Our course along South America’s Caribbean coast tracked the same route that Spanish ships cruised more than 400 hundred years ago in search of New World gold and silver. It was a heist of gigantic proportions—Incan treasures and others’ mineral wealth that filled the coffers of Spanish royalty back in Valladolid and Madrid. As we approached Colombia’s Guajira Peninsula known for its strong winds, we experienced gusts up to 40 knots. While our high-tech Kevlar foresail handle the fresh gale with ease, I thought about explorer Alonso de Ojeda during his 1499 expedition here. He and his crew were the first Europeans to ever see this coast. His tiny fleet of three, 15th century boxy caravels must have struggled mightily in these seas.
After a three-day sail from Curacao, we made landfall at Santa Marta, the first of Spain’s settlements along the Colombian coast. It was conquistador Rodrigo de Bastidas who founded the town in July 1525, wrestling away land and what gold could be found among the Tayrona Indians.
Santa Marta today boasts nearly a half million residents. It is a loud, bustling regional commercial center. Our marina, located in the industrial heart of the harbor, gave us no respite from the noise. Add the reverie and frenzied preparations for Carnival about to begin in days, and it was time to get out of town.
By Day 2 we took off for some peace and quiet in the mountains. We caught a collectivo bus and headed for the Sierra Nevada crossroads of Minca.
This small village 650 meters above the sea is a popular hangout for back packers. They gather here to do off-road biking, hiking and visits to nearby waterfalls. We chose to hop on moto-taxis and bounce up a steep dirt track for 20 minutes to the La Victoria coffee plantation. It’s a splendid old hacienda that began in 1892. Much of its ‘industrial age’ equipment is still used producing delicious organic coffee from the beans gathered on the finca’s steep slopes. Back in Minca we strolled a dirt road out of town and were treated to some of the 350 species of birds that reside here. Flocks of screaming parrots flew overhead. Horses passed us along the way. But the find of the day was rufous breasted jacamar sporting green iridescent plumage and a long bill. The bird looked like a hummingbird on steroids. The one we saw though was eight inches long, much bigger than any hummer. We ended the afternoon back in town at the Lazy Cat Restaurant for a late lunch. The garden tables at the back were occupied so we ended up on the front porch watching village life pass slowly by. I drank a delicious Happy Toucan Irish ale made by Minca’s upstart microbrewery, Nevada Cerveceria. They also brew Happy Jaguar, a golden pilsner.

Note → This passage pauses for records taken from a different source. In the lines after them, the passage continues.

# ML estimates for possibly hypothetical materials (not first-principles results)

formula  space group  case  theory  remark  result
CaSnO<sub>3</sub>–KTa<sub>0.75</sub>Nb<sub>0.25</sub>O<sub>3</sub> heterointerface, coherently strained to (001)-oriented SrTiO<sub>3</sub>  -  -  an ML model of a dielectric-dependent hybrid + SOC  this method failed a lab check  valence band offset (CaSnO<sub>3</sub> relative to KTa<sub>0.75</sub>Nb<sub>0.25</sub>O<sub>3</sub>) -0.57 eV
Zr10Si6S  P-31m  -  ML-DFT-r2SCAN  -  ρ(300 K) 69 uOhm cm
BaCu<sub>4</sub>Ge<sub>2</sub>  Cmmm  (100) surface plane  ML-DFT-r2SCAN  -  WF 3.60 eV
melt-quenched amorphous Si<sub>0.11</sub>As<sub>0.05</sub>S<sub>0.84</sub>  -  -  ML-r2SCAN+D3  a learned potential made the glass  energy of formation -0.17 eV per atom
melt-quenched amorphous Ga<sub>0.73</sub>Sr<sub>0.17</sub>Mg<sub>0.1</sub>O<sub>1.365</sub>  -  -  ML-r2SCAN+rVV10  a learned potential made the glass  elastic modulus (E) 93 GPa
Al2SiTe  I-42d  Os on Te's site  ML-r2SCAN+rVV10 with HSE06 band edges  further charges may be stable  (0/-) acceptor level above the valence band 0.33 eV
Y5Co4Bi  P4/mmm  -  ML-DFT-r2SCAN  -  shear elastic modulus 42.2 GPa
a-Y<sub>0.45</sub>Ni<sub>0.43</sub>Nb<sub>0.12</sub>  -  -  ML-DFT-r2SCAN  a learned potential made the glass  mass density 6.18 g/cm^3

The next morning, we cast off from Santa Marta and headed west to the Panamá Canal. It was two days of little wind and constant motoring. We were greeted by a floating armada of freighters outside Colón. Dozens of vessels were queued up, waiting for passage through the canal. This extraordinary sight gave perspective to the enormous scope of world trade and commerce that exists in our modern world. We maneuvered through the big ships and docked at the Shelter Bay Marina. Our time aboard was over. Our boat will now head through the canal with our two mates, Andy & Sadie and a new crew to begin a Pacific voyage that will last years.
We packed our bags, and after a few days wandering the alleys in Panamá, flew back to Bonaire. Looking down at the Caribbean from 30,000 feet, our two-hour flight covered what we had sailed in five days. But sailing along the tenth latitude was much more rewarding. As J.R.R. Tolkien once wrote, “Not all those who wander are lost.” Rather, we just set a different course.